That insights comes from former FTC policy director David Balto and a source familiar with the FTC's thinking, both of whom spoke to Axios.

According to the story, "Despite the effort the merging parties have gone to, to appease the FTC, they have run straight into the headwinds of antitrust enforcement, Balto says."

Balto also argues that the deal that Kroger made with C&S Wholesale Grocers to sell it more than 400 hundred stores, contingent on an FTC approval of the merger, probably hasn't be persuasive, and that "if Kroger had found a multi-brand acquirer like Ahold Delhaize to buy its divestiture, it may have improved its chances of gaining the FTC's blessing."  Balto suggests that C&S is more a wholesaler and an operator, even though it does own and operate stores, and that "the standard under the law is a merger is anti-competitive unless there is a remedy that fully restores competition."  Ahold Delhaize might've been a more acceptable company to which Kroger could've sold divested stores.

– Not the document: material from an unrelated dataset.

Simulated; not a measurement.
{"material": "amorphous Ba₀.₇B₀.₃O₁.₁₅ on Si", "family": "amorphous insulators on silicon, germanium and other cubic channels", "design": {"channel": "Si", "host": "Ba", "guest": "B", "share": 0.3, "nitrogen": 0}, "what": "one periodic stack of amorphous Ba₀.₇B₀.₃O₁.₁₅ and Si(001), with two interfaces", "formula": "Ba37B16O77Si88", "method": "A stack is periodic, with two abrupt interfaces on Si(001), and has no native oxide, interlayer, hydrogen or fixed charge. The insulator has just enough extra anions to take the electrons of the faces' cut bonds. The insulator was melted and quenched between the faces by the learned potential PET-MAD, with every mass set to 25 u, under restraints that keep the channel whole, its back bonds free of anions, the anions apart and the film unpolarised. Then r²SCAN relaxed it for up to about eight steps at one k-point, with the channel's inner planes held, and lined up the two sides by the potentials at their atoms. The insulator's edges are medians over 6 cells of the glass alone, which PET-MAD quenched and r²SCAN relaxed. They are from PBE0 with 1/ε∞ of exact exchange, in one snapshot of PET-MAD's zero-point and 300 K vibrations. The channel's edges are HSE06's at r²SCAN's lattice, with the valence edge raised as spin–orbit coupling raises r²SCAN's. The code is our DFT code, but for the channel's lattice and spin–orbit shift and the glass's ε∞, which are VASP's.", "check_against_measurements": {"summary": "This method failed its check, against internal photoemission from one group on 12 channels and photoemission from seven groups on silicon. Between channels, a change in the insulator's conduction edge over the channel's valence edge was 0.68 eV off (root mean square), where 0.5 was allowed and predicting no change gives 0.70. A change of insulator was 0.69 eV off for electrons, against 0.64, and 0.87 for holes, against 0.92. Without silica, both were about twice as far off as predicting no change. Against internal photoemission, the conduction edges of insulators other than silica lay 0.5 eV too low on silicon, on average, and 0.5 eV too high on germanium. Barriers for holes were 0.7 eV too high on average, and Al₂O₃'s and HfO₂'s on silicon 0.9 to 2.3 eV too high. Nine of the alloy channels weren't compared, SiGe among them. The channel's gap, which the barrier for electrons subtracts, is unchecked, as are the density, the permittivity and the bonds.", "properties": {}}, "caveats": ["The potential feels no long-range field, and it sets where the ions near the interface end up, and so the interface's dipole. Melting eight pairs again in r²SCAN moved their mean barriers by up to 0.7 eV, and the standard errors leave that out.", "A stack has a gap if r²SCAN gives it over 0.3 eV at its one k-point. The others are averaged in, and the mean is unsound if they are the majority.", "By our own rule, a cell is partly crystallised if its cations' strongest Bragg peak is over half a perfect crystal's. Glassy ones have 0.15 to 0.4 of it, and some lie between.", "The hybrid's gaps of these glasses can miss those of real films by about 2 eV either way. Silica's is 9.9 eV against a measured 8.9 (Afanas'ev and Stesmans, 2000)."], "this_stack": {"electron_barrier_ev": 1.388, "hole_barrier_ev": 2.565, "r2scan_gap_at_one_k_point_ev": 1.239}, "mean_of_all_stacks": {"electron_barrier_ev": 1.39, "hole_barrier_ev": 2.564, "percent_with_a_gap": 90.0}, "partly_crystallised": false, "strongest_bragg_peak_of_the_cations": 0.249, "mean_atom_of_the_channel_faces": {"bonds_to_insulator_anions": 2.0, "bonds_to_insulator_cations": 0.0, "bonds_along_the_face": 0.0, "share_with_under_four_bonds": 0.0}, "largest_force_left_ev_angstrom": 0.318, "quench_ps": 13.8, "structure_from_learned_potential": {"lattice_angstrom": [[10.88, 0.0, 0.0], [0.0, 10.88, 0.0], [0.0, 0.0, 36.745]], "sites_fractional": [["Si", 0.9734, 0.9838, 0.3718], ["Si", 0.2693, 0.2721, 0.3703], ["Si", 0.0283, 0.525, 0.3722], ["Si", 0.2308, 0.7376, 0.3641], ["Si", 0.5091, 0.0201, 0.3665], ["Si", 0.7198, 0.222, 0.3745], ["Si", 0.479, 0.4871, 0.3718], ["Si", 0.7681, 0.7685, 0.373], ["Si", 0.1238, 0.3768, 0.334], ["Si", 0.3726, 0.1322, 0.3313], ["Si", 0.1168, 0.8822, 0.3325], ["Si", 0.3768, 0.6242, 0.3317], ["Si", 0.6248, 0.3746, 0.3366], ["Si", 0.8654, 0.124, 0.3347], ["Si", 0.6259, 0.8733, 0.3344], ["Si", 0.8761, 0.6257, 0.3358], ["Si", 0.9963, 0.249, 0.2978], ["Si", 0.2489, 0.0014, 0.2961], ["Si", 0.9974, 0.7493, 0.2962], ["Si", 0.2489, 0.4988, 0.2956], ["Si", 0.503, 0.2549, 0.296], ["Si", 0.7481, 0.9987, 0.2961], ["Si", 0.5016, 0.7514, 0.2963], ["Si", 0.7509, 0.4989, 0.2984], ["Si", 0.125, 0.125, 0.2591], ["Si", 0.375, 0.375, 0.2591], ["Si", 0.125, 0.625, 0.2591], ["Si", 0.375, 0.875, 0.2591], ["Si", 0.625, 0.125, 0.2591], ["Si", 0.875, 0.375, 0.2591], ["Si", 0.625, 0.625, 0.2591], ["Si", 0.875, 0.875, 0.2591], ["Si", 0.0, 0.0, 0.2221], ["Si", 0.25, 0.25, 0.2221], ["Si", 0.0, 0.5, 0.2221], ["Si", 0.25, 0.75, 0.2221], ["Si", 0.5, 0.0, 0.2221], ["Si", 0.75, 0.25, 0.2221], ["Si", 0.5, 0.5, 0.2221], ["Si", 0.75, 0.75, 0.2221], ["Si", 0.125, 0.375, 0.185], ["Si", 0.375, 0.125, 0.185], ["Si", 0.125, 0.875, 0.185], ["Si", 0.375, 0.625, 0.185], ["Si", 0.625, 0.375, 0.185], ["Si", 0.875, 0.125, 0.185], ["Si", 0.625, 0.875, 0.185], ["Si", 0.875, 0.625, 0.185], ["Si", 0.0, 0.25, 0.148], ["Si", 0.25, 0.0, 0.148], ["Si", 0.0, 0.75, 0.148], ["Si", 0.25, 0.5, 0.148], ["Si", 0.5, 0.25, 0.148], ["Si", 0.75, 0.0, 0.148], ["Si", 0.5, 0.75, 0.148], ["Si", 0.75, 0.5, 0.148], ["Si", 0.125, 0.125, 0.111], ["Si", 0.375, 0.375, 0.111], ["Si", 0.125, 0.625, 0.111], ["Si", 0.375, 0.875, 0.111], ["Si", 0.625, 0.125, 0.111], ["Si", 0.875, 0.375, 0.111], ["Si", 0.625, 0.625, 0.111], ["Si", 0.875, 0.875, 0.111], ["Si", 0.9967, 0.0036, 0.0729], ["Si", 0.2482, 0.2515, 0.0731], ["Si", 0.9984, 0.5014, 0.0749], ["Si", 0.2493, 0.7511, 0.0736], ["Si", 0.4977, 0.003, 0.0737], ["Si", 0.7506, 0.2498, 0.0741], ["Si", 0.4994, 0.5011, 0.0732], ["Si", 0.7474, 0.7526, 0.0731], ["Si", 0.1199, 0.3772, 0.0371], ["Si", 0.3756, 0.1308, 0.0355], ["Si", 0.1225, 0.8783, 0.0366], ["Si", 0.3749, 0.6258, 0.0357], ["Si", 0.626, 0.3745, 0.0373], ["Si", 0.8742, 0.1302, 0.0346], ["Si", 0.6238, 0.8805, 0.0359], ["Si", 0.8749, 0.6259, 0.0375], ["Si", 0.9798, 0.2785, 0.9971], ["Si", 0.2666, 0.986, 0.0003], ["Si", 0.0167, 0.7315, 0.0005], ["Si", 0.2249, 0.5192, 0.0006], ["Si", 0.5207, 0.2372, 0.9982], ["Si", 0.7254, 0.0265, 0.9982], ["Si", 0.4772, 0.7767, 0.9996], ["Si", 0.769, 0.4821, 0.0013], ["O", 0.1213, 0.7213, 0.6867], ["Ba", 0.7392, 0.6093, 0.6219], ["B", 0.7439, 0.4626, 0.7824], ["Ba", 0.0347, 0.5868, 0.7393], ["Ba", 0.501, 0.9654, 0.5958], ["O", 0.1671, 0.9763, 0.5807], ["B", 0.0482, 0.8185, 0.6987], ["O", 0.368, 0.7677, 0.5755], ["O", 0.7749, 0.9755, 0.9602], ["O", 0.662, 0.5861, 0.885], ["O", 0.9883, 0.0198, 0.8608], ["O", 0.35, 0.0688, 0.878], ["B", 0.2413, 0.3559, 0.7163], ["Ba", 0.7718, 0.3891, 0.9091], ["O", 0.2359, 0.4648, 0.7334], ["O", 0.2865, 0.2488, 0.7365], ["Ba", 0.5132, 0.6784, 0.8371], ["O", 0.2842, 0.8002, 0.4021], ["Ba", 0.0115, 0.121, 0.5409], ["O", 0.8658, 0.4908, 0.7798], ["Ba", 0.8419, 0.6338, 0.8387], ["O", 0.3302, 0.6211, 0.886], ["O", 0.141, 0.0979, 0.7569], ["O", 0.2419, 0.2248, 0.8004], ["Ba", 0.1005, 0.5998, 0.9143], ["O", 0.9885, 0.9218, 0.5018], ["Ba", 0.6466, 0.2753, 0.6932], ["O", 0.5059, 0.5391, 0.4118], ["O", 0.5409, 0.1528, 0.855], ["O", 0.8534, 0.1923, 0.4961], ["Ba", 0.2649, 0.2485, 0.9298], ["O", 0.31, 0.0862, 0.62], ["B", 0.3098, 0.5109, 0.8663], ["Ba", 0.3586, 0.3414, 0.6224], ["O", 0.23, 0.2324, 0.4106], ["O", 0.2566, 0.3666, 0.5542], ["O", 0.2809, 0.9485, 0.4492], ["O", 0.4856, 0.4229, 0.6738], ["Ba", 0.5104, 0.7495, 0.4489], ["O", 0.609, 0.1174, 0.3854], ["O", 0.712, 0.5352, 0.9641], ["Ba", 0.0842, 0.7349, 0.6161], ["O", 0.8547, 0.8098, 0.6039], ["O", 0.3775, 0.4931, 0.8352], ["O", 0.106, 0.6174, 0.8111], ["O", 0.9693, 0.7729, 0.961], ["B", 0.4718, 0.0537, 0.8666], ["Ba", 0.8787, 0.0217, 0.6312], ["O", 0.5155, 0.7401, 0.9585], ["O", 0.3323, 0.5962, 0.6148], ["O", 0.8717, 0.3804, 0.9857], ["O", 0.8306, 0.2341, 0.5886], ["O", 0.6551, 0.9703, 0.5337], ["O", 0.6728, 0.5832, 0.5582], ["O", 0.7123, 0.4372, 0.5111], ["O", 0.7781, 0.2658, 0.4121], ["O", 0.5731, 0.9748, 0.4731], ["B", 0.6682, 0.5493, 0.5222], ["O", 0.6154, 0.6281, 0.4972], ["O", 0.448, 0.0357, 0.5234], ["O", 0.2268, 0.4254, 0.8785], ["O", 0.224, 0.026, 0.9598], ["Ba", 0.0498, 0.3653, 0.8265], ["O", 0.6565, 0.5367, 0.7968], ["O", 0.8755, 0.8717, 0.3823], ["O", 0.4732, 0.7569, 0.6333], ["Ba", 0.4839, 0.5198, 0.9368], ["Ba", 0.986, 0.3424, 0.641], ["Ba", 0.469, 0.3116, 0.8057], ["Ba", 0.4059, 0.1526, 0.4567], ["O", 0.7196, 0.7232, 0.4117], ["O", 0.1363, 0.6325, 0.3816], ["Ba", 0.2635, 0.4922, 0.4434], ["Ba", 0.3982, 0.5614, 0.5384], ["Ba", 0.197, 0.0004, 0.8269], ["O", 0.6345, 0.1834, 0.6152], ["O", 0.1233, 0.628, 0.9906], ["O", 0.8692, 0.1707, 0.6856], ["O", 0.7088, 0.1257, 0.7726], ["O", 0.1339, 0.2972, 0.5033], ["O", 0.0984, 0.1424, 0.6178], ["O", 0.3725, 0.3807, 0.3788], ["O", 0.4258, 0.9675, 0.4011], ["O", 0.0097, 0.0358, 0.4108], ["O", 0.2908, 0.6714, 0.4852], ["B", 0.7342, 0.2626, 0.6133], ["O", 0.0976, 0.8413, 0.8806], ["B", 0.9875, 0.8961, 0.871], ["Ba", 0.375, 0.6065, 0.6865], ["O", 0.7448, 0.3656, 0.6346], ["B", 0.3222, 0.9116, 0.4174], ["B", 0.7554, 0.2334, 0.7856], ["O", 0.2618, 0.47, 0.961], ["Ba", 0.8054, 0.0148, 0.4578], ["O", 0.9268, 0.6215, 0.4921], ["B", 0.1935, 0.0673, 0.6053], ["Ba", 0.2045, 0.0867, 0.6846], ["Ba", 0.7443, 0.0372, 0.8425], ["B", 0.2454, 0.3354, 0.5183], ["O", 0.0369, 0.9223, 0.6769], ["Ba", 0.8152, 0.788, 0.5359], ["O", 0.2814, 0.7691, 0.8094], ["O", 0.8391, 0.2394, 0.8131], ["Ba", 0.0527, 0.7646, 0.4554], ["O", 0.4752, 0.2943, 0.9605], ["O", 0.9651, 0.5407, 0.604], ["Ba", 0.6692, 0.2261, 0.5355], ["O", 0.3455, 0.3523, 0.4946], ["Ba", 0.257, 0.8828, 0.5213], ["Ba", 0.7648, 0.5079, 0.4447], ["Ba", 0.9957, 0.0057, 0.9405], ["B", 0.2199, 0.1906, 0.7655], ["Ba", 0.3415, 0.8625, 0.914], ["O", 0.7039, 0.3429, 0.7699], ["Ba", 0.9546, 0.4582, 0.538], ["Ba", 0.0105, 0.251, 0.4402], ["O", 0.9957, 0.4766, 0.4123], ["O", 0.8741, 0.8387, 0.8743], ["Ba", 0.9126, 0.0447, 0.738], ["O", 0.5197, 0.9337, 0.8663], ["O", 0.0346, 0.2323, 0.959], ["O", 0.9406, 0.4786, 0.8778], ["O", 0.9863, 0.8121, 0.7313], ["O", 0.2031, 0.3331, 0.6814], ["B", 0.1967, 0.6904, 0.8117], ["Ba", 0.7424, 0.7545, 0.9339], ["B", 0.5581, 0.9887, 0.5103], ["O", 0.3676, 0.8773, 0.9908], ["O", 0.6226, 0.1314, 0.9884], ["B", 0.3926, 0.7072, 0.6084]]}, "structure_after_r2scan": {"lattice_angstrom": [[10.88, 0.0, 0.0], [0.0, 10.88, 0.0], [0.0, 0.0, 36.745]], "sites_fractional": [["Si", 0.979, 0.9818, 0.3694], ["Si", 0.2766, 0.2699, 0.3701], ["Si", 0.0314, 0.5225, 0.3712], ["Si", 0.2361, 0.7311, 0.3629], ["Si", 0.5117, 0.0177, 0.3672], ["Si", 0.7222, 0.2198, 0.3733], ["Si", 0.4836, 0.4862, 0.3716], ["Si", 0.7702, 0.7691, 0.3728], ["Si", 0.1273, 0.3732, 0.3341], ["Si", 0.3763, 0.1293, 0.3315], ["Si", 0.1221, 0.878, 0.3318], ["Si", 0.381, 0.6203, 0.331], ["Si", 0.6267, 0.3732, 0.3364], ["Si", 0.8678, 0.1229, 0.3339], ["Si", 0.6258, 0.8714, 0.3346], ["Si", 0.8774, 0.6243, 0.3358], ["Si", 0.9975, 0.2493, 0.2973], ["Si", 0.2505, 0.0014, 0.2958], ["Si", 0.9976, 0.7485, 0.296], ["Si", 0.2494, 0.4974, 0.2954], ["Si", 0.5036, 0.2543, 0.2959], ["Si", 0.7477, 0.9978,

In addition, the speculation is informed by the fact that "FTC chair Lina Khan has gone on a listening tour of sorts, most recently in Las Vegas … where she voiced concerns about the merger.

"She specifically cited the merger of Safeway and Albertsons as an example of a deal that did not fulfill its commitments."

"If there's a merger that is presenting a lot of risk of reducing competition, may even create a monopoly, you know, we need to weigh those risks, and especially given that some of these remedies in the past have failed," Khan said in Las Vegas.

KC's View:

It has been my feeling all along that the FTC would try to block this deal, and that Kroger and Albertsons would have to go to court to prevail.  That seems to be the conventional wisdom, though there is some disagreement about how the courts would rule - Balto seems to feel that the FTC would be successful in trying to block the deal.  So we'll see.  (There's also the possibility that the last shoe hasn't dropped, and that something could happen to make the deal more palatable to the FTC.)

As in the case with the FTC's suit against Amazon, this FTC clearly seems to be looking to establish certain parameters for competition that it feels are appropriate to 21st century realities.  It remains to be seen whether it will be successful, but I do think that public policy benefits from an airing out of these issues.